Apache Kafka and event streaming are practically synonymous today. Event streaming is a core part of our platform, and we recently swapped Kafka out for Pulsar. We’ve spoken about it in-person with our clients and at conferences. Recently, a friend in the Apache Pulsar community recommended that I write a post to share our experience and our reasons for switching.
We built the StreamSQL ML feature store on Kafka and found ourselves writing tons of code to make the system behave as we wanted. We decided that Kafka was not the right tool for the job. Obviously, this won’t be true for many, many use cases and, even when it is, it may make sense to use it anyway instead of Pulsar. Through the rest of the post, I’ll describe the solution we built with Kafka, and why we decided to move to Pulsar.
StreamSQL is a feature store for machine learning. It’s built heavily upon the concept of event-sourcing. Three components make up StreamSQL: Event Storage, Transformations, and Materialized Features. The event storage is an immutable ledger of every domain event sent to our system. We serve the materialized state with similar APIs to Cassandra, Redis, and CockroachDB. Transformations are pure functions that map the events into the state. Every event that we receive is processed and applied to the materialized state, according to the transformation.
StreamSQL runs new transformations retroactively across all data. The end state is a true materialization of the entire event stream. Furthermore, you can generate a “virtual” state by rollbacking back and replaying events. The virtual state is used to generate point-in-time correct features for training models.
The system needs to be able to do the following:
Store every domain event in a system forever.
Keep materialized state consistent by guaranteeing exactly-once processing of each incoming event.
Be able to run transformations on all historical events in the same order that we received them.
Rollback and replay the event ledger and materialize the views at that point.
The original Kafka-Based solution consisted of a stitched-together set of big data tools. The system stored past events in S3 and processed them with Spark. For streaming data, it used Kafka and Flink. Keeping events and the materialized views consistent required complex coordination between each system.

__To do__. According to the post about moving StreamSQL from Kafka to Pulsar, where did the original Kafka-based solution store past events?

__Data block__.
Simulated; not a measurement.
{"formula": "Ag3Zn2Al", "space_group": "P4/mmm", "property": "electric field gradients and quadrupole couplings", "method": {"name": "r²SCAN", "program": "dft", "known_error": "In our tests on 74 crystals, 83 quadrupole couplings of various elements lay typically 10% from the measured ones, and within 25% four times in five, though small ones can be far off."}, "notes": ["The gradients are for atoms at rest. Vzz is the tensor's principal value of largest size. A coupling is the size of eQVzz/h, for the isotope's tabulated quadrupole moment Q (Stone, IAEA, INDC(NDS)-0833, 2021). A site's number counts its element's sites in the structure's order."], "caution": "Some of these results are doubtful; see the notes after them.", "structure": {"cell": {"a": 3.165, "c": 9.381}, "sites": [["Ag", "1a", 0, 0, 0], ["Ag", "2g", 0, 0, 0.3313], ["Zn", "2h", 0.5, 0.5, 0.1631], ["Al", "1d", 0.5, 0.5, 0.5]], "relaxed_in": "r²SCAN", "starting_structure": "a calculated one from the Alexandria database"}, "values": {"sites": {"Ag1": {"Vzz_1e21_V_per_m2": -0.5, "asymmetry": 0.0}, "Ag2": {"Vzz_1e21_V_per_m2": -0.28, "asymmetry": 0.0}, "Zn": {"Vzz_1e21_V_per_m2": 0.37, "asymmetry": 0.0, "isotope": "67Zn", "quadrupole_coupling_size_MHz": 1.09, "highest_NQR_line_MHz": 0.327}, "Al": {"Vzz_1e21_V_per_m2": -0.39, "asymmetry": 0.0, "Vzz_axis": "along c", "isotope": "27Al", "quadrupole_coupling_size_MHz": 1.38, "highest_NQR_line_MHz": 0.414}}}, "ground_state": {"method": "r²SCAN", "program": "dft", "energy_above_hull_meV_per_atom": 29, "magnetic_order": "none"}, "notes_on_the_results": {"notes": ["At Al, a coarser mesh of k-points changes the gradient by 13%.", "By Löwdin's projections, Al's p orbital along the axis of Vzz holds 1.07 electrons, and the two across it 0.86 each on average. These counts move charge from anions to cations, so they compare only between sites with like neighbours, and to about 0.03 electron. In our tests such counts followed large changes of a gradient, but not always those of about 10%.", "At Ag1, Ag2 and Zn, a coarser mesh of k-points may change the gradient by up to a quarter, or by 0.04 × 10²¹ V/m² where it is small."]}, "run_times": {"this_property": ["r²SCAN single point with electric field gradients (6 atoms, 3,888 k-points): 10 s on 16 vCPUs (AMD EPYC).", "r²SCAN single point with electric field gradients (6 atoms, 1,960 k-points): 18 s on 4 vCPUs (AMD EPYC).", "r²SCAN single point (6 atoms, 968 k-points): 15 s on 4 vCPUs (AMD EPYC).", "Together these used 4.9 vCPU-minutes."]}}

__Response to this exercise__. It stored past events in S3.